The number of terrorists, including returning fighters from the ISIS-held territories in Syria and Iraq, who are being made to undertake a compulsory deradicalisation course set up by the UK government has nearly tripled in the last year.
The Desistance and Disengagement Programme (DDP) has been running since October 2016 as part of UK’s wider counter-terrorism strategy named Contest and is aimed at all terrorism and terrorism-related offenders released from prison or those returning from war-zones.
According to the latest UK Home Office figures, from 30 individuals who undertook the programme during its first year of operation in 2016-17, the number rose to 86 in 2017-18.
“The threat posed by ISIS returnees is forcing the government to take drastic action to keep up desistance and disengagement is both the most restrictive and expensive branch of the government’s deradicalisation programme,” Alan Mendoza, executive director of counter-terrorism think tank Henry Jackson Society, told ‘The Times’.
He said that the number has undergone such a dramatic rise underscores the “unprecedented” nature of the new threat.
“Given that — unlike the Prevent programme — it is mandatory, it remains to be seen if any ‘deradicalisation’ its participants claim is more than them just telling the authorities what they want to hear,” Mendoza said.

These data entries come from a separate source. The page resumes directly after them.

Surrogate-model predictions (not first-principles results).

Crystal  Space group  Case  Functional  Remark  Result
B10H18O4  P-1  -  ML-r2SCAN+rVV10  -  bulk modulus B_0 10.4 GPa
Rh(001)/Y2SiO5(−111)  -  -  ML-r2SCAN+rVV10  this method failed a lab check  work of separation 1.44 J/m²
orthorhombic Ti2GeSe3O12  Pnnm, No. 58  -  ML-r2SCAN+rVV10  -  estimated E_g 2.89 eV
tetragonal MgHgCa2Se4  I-42m, No. 121  -  ML-r²SCAN  -  r2SCAN electronic dielectric constant 5.04
Au  -  dilute Ru impurity  ML-r²SCAN  -  enthalpy of solution from the pure element 1.41 eV
Sb32Se61S7 glass  -  -  ML-r2SCAN+rVV10  a learned potential made the glass  formation energy per atom -0.12 eV atom⁻¹
P63/mmc NbSe2(0001) on F-43m AlP(100)  -  -  ML-r2SCAN+rVV10 with HSE06 band edges  this method failed a lab check  n-type SBH 1.37 eV
Si68N8O24 glass (ρ = 2.298 g/cm³)  -  -  ML-r2SCAN+rVV10  a learned potential made the glass  modulus of elasticity 110 GPa
monoclinic Na3B3O4(OH)4  Cc, No. 9  -  ML-r2SCAN and PBEsol+U  -  static dielectric constant 6.28
tetragonal La2Y4Sc6Ga12Ni  P4/nbm, No. 125  -  ML-r²SCAN  -  formation energy from the elements -0.65 eV atom⁻¹
Ga17Ge9Te74 glass  -  -  ML-r2SCAN+rVV10  a learned potential made the glass  formation energy per atom -0.07 eV atom⁻¹
monoclinic BaSr4Te5  C2/m, No. 12  -  ML-r2SCAN+rVV10  -  hole eff. mass 0.68 m0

The latest figures were released to the Henry Jackson Society as part of a Freedom of Information request.
There are very few details available on the DPP process but it is the first-ever compulsory element of the UK government’s anti-terror Prevent strategy aimed at tackling the danger posed by returning foreign fighters and released terrorists.
Fighters can be forced to go on the course, which includes mentoring and psychological support as well as theological and ideological advice, before they are allowed back to the UK.
It can also be made a condition of the monitoring of released terrorists and extremists, as was the case with radical Pakistani-origin preacher Anjem Choudary who was released on strict conditions from London’s high-security Belmarsh prison recently.
The updated Contest strategy from 2018 notes plans to expand the Desistance and Disengagement Programme “with an immediate aim over the next 12 months to more than double the number of individuals receiving rehabilitative interventions”.
“Keeping the public safe is our first priority and an important part of this is working with individuals who have been radicalised to reintegrate them safely back into society,” a Home Office spokesperson said.
“Our Desistance and Disengagement Programme is a critical part of our counter-terrorism strategy, Contest, providing a range of intensive, tailored interventions and practical support designed to rehabilitate and tackle the drivers of radicalisation,” the spokesperson said.